Mr. John Cole, living about 1 1/2 miles from the village, was cutting wood Tuesday afternoon, and not feeling well went into the house and died soon after.
Mrs. Solomon Carr is quite ill.
Tanner & June's tenant house is nearly ready for occupancy.
Miss Grace Dorward spent Sunday with Mrs. Nathaniel Stafford.
Miss Delia Hodges is recovering from an attack of rheumatism.
An elegant parlor organ was left at Mr. Harmon Kinney's last week.
Mrs. John Burk has recently purchased a handsome sewing-machine.
Miss Eva Spencer is staying with her sister, Mrs. J. H. Bloomer, in Virgil, this week.
The scholars are enjoying a vacation this week while the teachers attend the Institute at Marathon.
The seedtime concert at the M. E. church Sunday evening was enjoyed by a large congregation.
Master Herbert Spencer has gone to spend some time with his grandmother, Mrs. Harris, in Lincklaen.
Mr. Jay White and wife attended the funeral of Mrs. White's father, John Hatch, at McGrawville, Wednesday.
Mrs. Rollinson, of Great Bend, Pa., who has been spending some time with her daughter, Mrs. Elmer Burt, returned to her home last Saturday.
Mr. D. June says that the very convenient cupboard built by Mr. T. Westcott and placed in the June kitchen, comes under the head of "annual repairs" this spring.
Little Mabel Stafford, who still continues quite ill, was pleasantly remembered by her young friends May day. Among her many May baskets was a very pretty crown composed entirely of pansies, fashioned by the loving hands of her little playmates.
Gottleib Shultz's "reputation" as a horse-tamer is certainly on the decline. In the future should the horse chance to step over the tug, G declares he'll not lay down the reins to disentangle the same. The horses enjoyed a lively run and left the plow in small pieces on the wood pile. For once Gottleib was "in the soup" but uninjured. The result of this casualty—a new plow has been purchased and Moses manipulates the ribbons and Gottleib jogs quietly along behind the plow, with "reputation" untarnished as a plowman.
Winter weather and snow again.
Wm. Stacy & Co. shipped a carload of calves and cows on Tuesday.
Kount Short and family have gone to Apalachan to live this summer.
Mr. Al Ellis had the misfortune to lose one of his roadsters on Tuesday last.
Mr. George Butts, of Scott, is canvassing for a work on etiquette in our village.
Harris, Degroat & Co. shipped five carloads of hay from this place within the last week.

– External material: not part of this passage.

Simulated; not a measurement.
{"material": "amorphous B₀.₇Nb₀.₃O₁.₈ on 4H-SiC", "family": "amorphous insulators on GaN and silicon carbide", "design": {"channel": "4H-SiC", "host": "B", "guest": "Nb", "share": 0.3, "nitrogen": 0}, "what": "one periodic stack of amorphous B₀.₇Nb₀.₃O₁.₈ and 4H-SiC(0001), with two interfaces", "formula": "Nb12B28C120H24O84Si120", "method": "Quenched from the melt with the learned potential PET-MAD, and partly relaxed in r²SCAN with the channel's inner planes held. The barriers use this stack's line-up, HSE06 edges for the channel, and dielectric-dependent PBE0 edges for the vibrating glass. The channel is two mirrored halves, whose backs are capped with hydrogen and face each other across a gap.", "check_against_measurements": {"summary": "Barriers for holes were compared with 18 photoemission values from three groups, mostly of simple oxides on GaN. A change of insulator within one group's values was 0.63 eV off, against 1.03 eV for predicting no change, but among the metal oxides alone it was hardly better than predicting no change. Barriers for electrons failed the same check (1.6 eV off, no better than no change), and oxynitrides, the interface's own dipole and the other properties are unchecked.", "properties": {"barrier for holes": {"bar": "missed, with an error in a change of 0.63 eV, where 0.5 was allowed and predicting no change gives 1.03", "least_change_taken_as_resolved": "0.65 eV"}}, "failed": {"barrier for electrons": "an error in a change of 1.63 eV, against a bar of 0.50 and 1.60 for predicting no change"}}, "known_limit": "Against 12 measured cases on GaN and SiC, ten of this method's conduction edges were within about 0.8 eV, as often high as low. MgO's was about 3 eV too low, and that of an oxide of Al and Ti 1.5 eV too high. So a change in the barrier for electrons between insulators was no better than predicting none.", "caveats": ["By our own rule, a cell is partly crystallised if its cations' strongest Bragg peak is over half a perfect crystal's. Glassy ones have 0.15 to 0.4 of it, and some lie between.", "The hybrid's gaps of these glasses can miss those of real films by about 2 eV either way. Silica's is 9.9 eV against a measured 8.9 (Afanas'ev and Stesmans, 2000), and MgO's barriers on GaN are 2.3 eV for holes and 0.1 for electrons, against a measured 1.2 and 2.8 (Supardan and colleagues, 2019)."], "quench_ps": 13.8, "partly_crystallised": false, "strongest_bragg_peak_of_the_cations": 0.201, "barriers_ev": {"electrons": -0.057, "holes": 3.749}, "r2scan_gap_at_one_k_point_ev": 0.343, "largest_force_left_ev_angstrom": 0.148, "structure_from_learned_potential": {"lattice_angstrom": [[9.228, 5.328, 0.0], [-9.228, 5.328, 0.0], [0.0, 0.0, 46.862]], "sites_fractional": [["Si", 0.9988, 0.4974, 0.5834], ["Si", 0.1664, 0.8323, 0.585], ["Si", 0.0, 0.0041, 0.5864], ["Si", 0.1605, 0.3242, 0.5865], ["Si", 0.3352, 0.6702, 0.5845], ["Si", 0.3348, 0.1717, 0.5874], ["Si", 0.4997, 0.4994, 0.5841], ["Si", 0.6591, 0.8321, 0.5854], ["Si", 0.503, 0.0057, 0.5838], ["Si", 0.6623, 0.3286, 0.5842], ["Si", 0.8287, 0.6658, 0.5848], ["Si", 0.8345, 0.1754, 0.584], ["C", 0.1662, 0.6662, 0.5715], ["C", 0.3326, 0.0025, 0.5725], ["C", 0.1671, 0.1651, 0.5716], ["C", 0.3291, 0.4972, 0.5727], ["C", 0.4985, 0.8366, 0.5705], ["C", 0.4991, 0.3332, 0.571], ["C", 0.6648, 0.6686, 0.5709], ["C", 0.8301, 0.0013, 0.5733], ["C", 0.6674, 0.1683, 0.5695], ["C", 0.8304, 0.499, 0.5717], ["C", 0.9983, 0.8344, 0.5727], ["C", 0.0025, 0.3339, 0.5701], ["Si", 0.1669, 0.6666, 0.5311], ["Si", 0.333, 0.0009, 0.5317], ["Si", 0.1672, 0.1665, 0.5316], ["Si", 0.3318, 0.4987, 0.5318], ["Si", 0.5, 0.8341, 0.5308], ["Si", 0.4994, 0.3328, 0.5312], ["Si", 0.6663, 0.6671, 0.5311], ["Si", 0.8326, 0.0001, 0.5319], ["Si", 0.6669, 0.1669, 0.5304], ["Si", 0.8322, 0.4996, 0.5312], ["Si", 0.9998, 0.834, 0.5317], ["Si", 0.001, 0.3332, 0.5307], ["C", 0.1667, 0.5, 0.5177], ["C", 0.3333, 0.8333, 0.5177], ["C", 0.1667, 1.0, 0.5177], ["C", 0.3333, 0.3333, 0.5177], ["C", 0.5, 0.6667, 0.5177], ["C", 0.5, 0.1667, 0.5177], ["C", 0.6667, 0.5, 0.5177], ["C", 0.8333, 0.8333, 0.5177], ["C", 0.6667, 1.0, 0.5177], ["C", 0.8333, 0.3333, 0.5177], ["C", 0.0, 0.6667, 0.5177], ["C", 0.0, 0.1667, 0.5177], ["Si", 0.1667, 0.5, 0.4773], ["Si", 0.3333, 0.8333, 0.4773], ["Si", 0.1667, 1.0, 0.4773], ["Si", 0.3333, 0.3333, 0.4773], ["Si", 0.5, 0.6667, 0.4773], ["Si", 0.5, 0.1667, 0.4773], ["Si", 0.6667, 0.5, 0.4773], ["Si", 0.8333, 0.8333, 0.4773], ["Si", 0.6667, 1.0, 0.4773], ["Si", 0.8333, 0.3333, 0.4773], ["Si", 0.0, 0.6667, 0.4773], ["Si", 0.0, 0.1667, 0.4773], ["C", 0.1667, 0.6667, 0.4639], ["C", 0.3333, 0.0, 0.4639], ["C", 0.1667, 0.1667, 0.4639], ["C", 0.3333, 0.5, 0.4639], ["C", 0.5, 0.8333, 0.4639], ["C", 0.5, 0.3333, 0.4639], ["C", 0.6667, 0.6667, 0.4639], ["C", 0.8333, 0.0, 0.4639], ["C", 0.6667, 0.1667, 0.4639], ["C", 0.8333, 0.5, 0.4639], ["C", 0.0, 0.8333, 0.4639], ["C", 0.0, 0.3333, 0.4639], ["Si", 0.1667, 0.6667, 0.4236], ["Si", 0.3333, 0.0, 0.4236], ["Si", 0.1667, 0.1667, 0.4236], ["Si", 0.3333, 0.5, 0.4236], ["Si", 0.5, 0.8333, 0.4236], ["Si", 0.5, 0.3333, 0.4236], ["Si", 0.6667, 0.6667, 0.4236], ["Si", 0.8333, 0.0, 0.4236], ["Si", 0.6667, 0.1667, 0.4236], ["Si", 0.8333, 0.5, 0.4236], ["Si", 0.0, 0.8333, 0.4236], ["Si", 0.0, 0.3333, 0.4236], ["C", 1.0, 0.5, 0.4103], ["C", 0.1667, 0.8333, 0.4103], ["C", 0.0, 0.0, 0.4103], ["C", 0.1667, 0.3333, 0.4103], ["C", 0.3333, 0.6667, 0.4103], ["C", 0.3333, 0.1667, 0.4103], ["C", 0.5, 0.5, 0.4103], ["C", 0.6667, 0.8333, 0.4103], ["C", 0.5, 1.0, 0.4103], ["C", 0.6667, 0.3333, 0.4103], ["C", 0.8333, 0.6667, 0.4103], ["C", 0.8333, 0.1667, 0.4103], ["Si", 1.0, 0.5, 0.3699], ["Si", 0.1667, 0.8333, 0.3699], ["Si", 0.0, 0.0, 0.3699], ["Si", 0.1667, 0.3333, 0.3699], ["Si", 0.3333, 0.6667, 0.3699], ["Si", 0.3333, 0.1667, 0.3699], ["Si", 0.5, 0.5, 0.3699], ["Si", 0.6667, 0.8333, 0.3699], ["Si", 0.5, 1.0, 0.3699], ["Si", 0.6667, 0.3333, 0.3699], ["Si", 0.8333, 0.6667, 0.3699], ["Si", 0.8333, 0.1667, 0.3699], ["C", 0.1667, 0.6667, 0.3564], ["C", 0.3333, 0.0, 0.3564], ["C", 0.1667, 0.1667, 0.3564], ["C", 0.3333, 0.5, 0.3564], ["C", 0.5, 0.8333, 0.3564], ["C", 0.5, 0.3333, 0.3564], ["C", 0.6667,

Mr. Jerome Hackett and Charles Hackett, of Greene, have been visiting relatives in this place.
The young people of this place improved last Sabbath by pleasure riding to Dryden and elsewhere.
Groceries are traveling quite plenty, one cart on Monday and another Tuesday passed through our place.
Miss Blanche Parker, Miss Hattie Pollard and Miss Anna Walker attended the Teachers' Institute at Marathon this week.
The singing school closed on Monday evening, conducted by Professor Moody, with a marked improvement in the young people's singing. The concert held on Saturday evening was a grand success as to the program, but as for a crowd it showed what an indifference a religious contention will create. It seems as if parents with nothing to detain them, ought to be interested enough in the welfare and advancement of their children to lay aside their Pharisaical religion and see what the children can do and thereby encourage the young.